I suspect, but haven't properly measured, that pointer tagging upsets speculativ...

celeritascelery · on Sept 11, 2024

Why would that impact speculative loads/branch prediction? The pointers are untagged before they are accessed so it should not impact the loads.

JonChesterfield · on Sept 11, 2024

You want the address to be visible to the CPU somewhat early so that the target (might be) in the cache before you use it. I'd expect pointer tagging to obstruct that mechanism - in the worst case codegen might mask out the bits immediately before the memory operation. I don't know how transparent this sort of thing is to the core in practice and haven't found anyone else measuring it.

chc4 · on Sept 11, 2024

That's not really how out-of-order execution in CPUs work. The address doesn't have to be fully computed X cycles before a load in order to be filled. Loads are filled as their dependencies are computed: requiring an additional operation to compute the address means your address is essentially 1 cycle delayed - but that's delay, not throughput, and only actually makes your code slower if your pipeline stalls

dzaima · on Sept 11, 2024

Data memory-dependent prefetchers are a thing (..with expected side-channel potential), and tagging would conceivably make it non-functional. Though, realistically, I wouldn't expect for it to make much difference.

Joker_vD · on Sept 11, 2024

I'm fairly certain that the lower bits are masked away on memory reads by pretty much everything that has an on-board cache anyhow, so they're fair game. Some ISAs even mandate this masking-away for large-than-byte loads.

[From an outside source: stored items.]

Calculated properties

## an O vacancy near the interface of amorphous Al2O3 on amorphous InGa3Zn2O8, 1.9 Å into the amorphous Al2O3 from interface 1, at a site bonded to 2 Al + 1 Ga
TASK results
remark: one site in one model; a metastable level in HSE06; a nearby site is lower; a lower state of another sort isn't counted; a lower structure may be missing; the same calculation in HSE06 missed its lab check
(+2/+1) charge transition level above the VBM of amorphous InGa3Zn2O8: 2.71 eV

## W_Ga-H complex near the a-HfO2/a-InGa3Zn2O8 interface, 1.5 Å from interface 1 on the amorphous InGa3Zn2O8 side
DFT-HSE06 results
remark: one site in one model; one charge is only metastable; includes a wider rearrangement of the stack; this method missed its lab check
(+3/+2) charge transition level above the VBM of amorphous InGa3Zn2O8: 3.97 eV
(+1/0) charge transition level above the VBM of amorphous InGa3Zn2O8: 4.28 eV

Computed values

reduced-density amorphous InGaZnO₄ (ρ = 5.53 g cm⁻³), Zn atom (neighbours O at 1.85, 1.90 and 1.93 Å; nearest metal Ga at 3.01 Å; 2.41 Å from the defect) at an O vacancy holding one H (charge 0; as H on metal; the missing O was bonded to 2 In and 1 Zn; nearest metals In at 1.9 Å, In at 2.3 Å, Zn at 2.4 Å, In at 3.2 Å and Zn at 3.3 Å)
functional: LAK on r2SCAN geometries
remark: not checked against measurements; a learned potential made the glass; the isotropic part lacks core polarization; this form is never the stable one in HSE06
a_iso(⁶⁷Zn): -1.8 MHz
principal value of A(⁶⁷Zn) with the smallest magnitude: 0.9 MHz
⁶⁷Zn hyperfine principal value (intermediate in magnitude): -2.6 MHz
⁶⁷Zn hyperfine principal value (largest in magnitude): -3.6 MHz

amorphous gallium zinc oxide with an atomic Ga:Zn ratio of 1:5, Zn atom (neighbours O at 1.95, 1.95 and 1.98 Å; nearest metal Zn at 2.65 Å; 1.37 Å from the defect) with the most spin in its sphere at an O vacancy (charge +1; the missing O was bonded to 1 Ga and 3 Zn; nearest metals Zn at 1.4 Å, Zn at 2.1 Å, Zn at 2.2 Å, Ga at 2.3 Å and Zn at 3.4 Å)
functional: r²SCAN
remark: not checked against measurements; a learned potential made the glass; the isotropic part lacks core polarization; this form is never the stable one in HSE06
a_iso(⁶⁷Zn): 304 MHz
principal value of A(⁶⁷Zn) with the smallest magnitude: 290 MHz
⁶⁷Zn hyperfine principal value (intermediate in magnitude): 294 MHz
⁶⁷Zn hyperfine principal value (largest in magnitude): 327 MHz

With GGA-PBEsol, we obtain for molybdenum iron boride [P4/mbm] a density of states within about 0.2 eV of the Fermi level of 0.527 states/eV per atom, a spin polarisation near the Fermi level of -37.41 % and a largest spin moment on one atom of 1.600 μB. With r2SCAN+rVV10, we obtain for MoPtSe$_4$ [C2/m] a density of states within about 0.2 eV of the Fermi level of 0.511 states/eV per atom. With r²SCAN, we obtain for TiCu4 [I4/m] (+4.5% biaxial strain in the (001) plane, other dimensions held) a density of states within about 0.2 eV of the Fermi level of 0.504 states/eV per atom and a mean in-plane stress, positive in tension of 11.43 GPa. With WC, we obtain for Ba2HfFeO6 [Fm-3m] a density of states within about 0.2 eV of the Fermi level of 0.401 states/eV per atom, a spin polarisation near the Fermi level of -99.98 % and a largest spin moment on one atom of 1.642 μB. Calculations on NiCu$_2$Co$_3$ [C2/m] with GGA-PBEsol yield a density of states within about 0.2 eV of the Fermi level of 0.988 states/eV per atom, a spin polarisation near the Fermi level of -66.40 % and a largest spin moment on one atom of 1.640 μB. With HSE, we obtain for SnPt$_6$Co [P4/mmm] a density of states within about 0.2 eV of the Fermi level of 0.354 states/eV per atom, a spin polarisation near the Fermi level of -13.16 % and a largest spin moment on one atom of 2.535 μB. With r²SCAN, we obtain for V3Mo3Sb2 [R32] a density of states within about 0.2 eV of the Fermi level of 0.624 states/eV per atom. With r²SCAN, we obtain for Hg$_2$RaP$_2$ [P$\bar{3}$m1] a density of states within about 0.2 eV of the Fermi level of 0.060 states/eV per atom.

{"compound": "low-density amorphous structure of InGaZnO4 at 5.24 grams per cubic centimetre", "system": "In atom (neighbours O at 2.05, 2.09, 2.10 and 2.16 Å; H at 1.97 Å; nearest metal Ga at 2.94 Å; 1.97 Å from the defect) at an O vacancy holding one H (charge 0; as H on metal; the missing O was bonded to 1 Ga and 2 Zn; nearest metals Ga at 1.7 Å, Zn at 1.8 Å, Zn at 1.8 Å, In at 3.1 Å and Zn at 3.5 Å)", "method": "r2SCAN meta-GGA", "remark": "a learned potential made the glass; it may ionize in a larger cell; this form is never the stable one in HSE06", "s-projected atomic spin population (PAW sphere) [electrons]": 0.015, "p-orbital spin population in the atom's PAW sphere [electrons]": 0.018, "local d spin magnetization in the PAW sphere [electrons]": 0.006}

Computed values

| crystal | space group | system | method | remark | result | experiment |
|---|---|---|---|---|---|---|
| HfZrCdC | Amm2 | +3.38% shear strain between [100] and [010] | v2-sregTM | - | theoretical bandgap 0.00 eV | - |
| C12H14N4O2 | P21/c | at 4.5 GPa | DFT (LDA) | - | theoretical smallest valence-to-conduction band gap at the same k-point 3.081 eV | - |
| C4H10F4PbS2 | P21/c | - | rVV10 | doubtful | hole effective mass mh* harmonically averaged over directions 7.100 m0 | - |
| rutile TaO2 | P42/mnm | -3.6% biaxial strain in the (110) plane, other dimensions held | DFT-r2SCAN | - | mean distance to the closest neighbouring atom 1.954 Å; shortest O–X distance (X in the first shell) 1.923 Å; distance from oxygen to the furthest atom in its first coordination sphere 2.059 Å | - |
| TiNi4Al5 | P4/mmm | - | DFT-PBEsol | - | lowest zone-center optical phonon frequency (negative if imaginary) 94.63 cm^-1; reflectance (589 nm) 49.80 %; 589 nm refractive index 2.383; imaginary refractive index (589 nm) 2.746; 193 nm refractive index 1.618; imaginary refractive index (193 nm) 2.300 | - |
| CaPt2ZnGa | P4/nmm | - | AM05 | - | volume per atom 18.1 Å3/atom | - |
| LaSb | P4/mmm | - | BEEF-vdW | - | volume per atom 31.5 Å3/atom | LaSb (Fm-3m): volume = 33.93 Å³/atom (diffraction) |
| Sc5MnPd4 | P4/mmm | spins ferromagnetic | MS0 | doubtful | largest atomic spin magnetic moment 2.818 μB | - |
| Sr2TeI2 | R-3m | - | SevenNet-0+D3(BJ) (machine-learned potential) | - | lowest zone-center optical phonon frequency (negative if imaginary) 41.99 cm^-1 | - |
| CoAu3 | I4/mmm | - | DFT (LDA) | not the ground state | enthalpy of formation 0.23 eV/atom | - |
| RuCo2NiRh2Al6 | Pmm2 | - | DFT-PBEsol | - | density of states N(E) averaged over approximately EF ± 0.4 eV 0.358 states/eV per atom | - |
| AgF2 | Cmce | - | HSE06+D3(BJ) | - | density of states N(E) averaged over approximately EF ± 0.2 eV 0.398 states/eV per atom | - |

JonChesterfield · on Sept 11, 2024

My guesswork for x64 would be that all is good if dereferencing the tagged value would hit in the same cache line as dereferencing the untagged value. Though I could also be persuaded that x64 completely ignores the top 16 bits until the last moment (to check consistency with the 17th bit) in which case high tagging would be free. It seems relatively likely to be something that is different across different x64 implementations. But so far I'm just running with "it's probably fine, should benchmark later"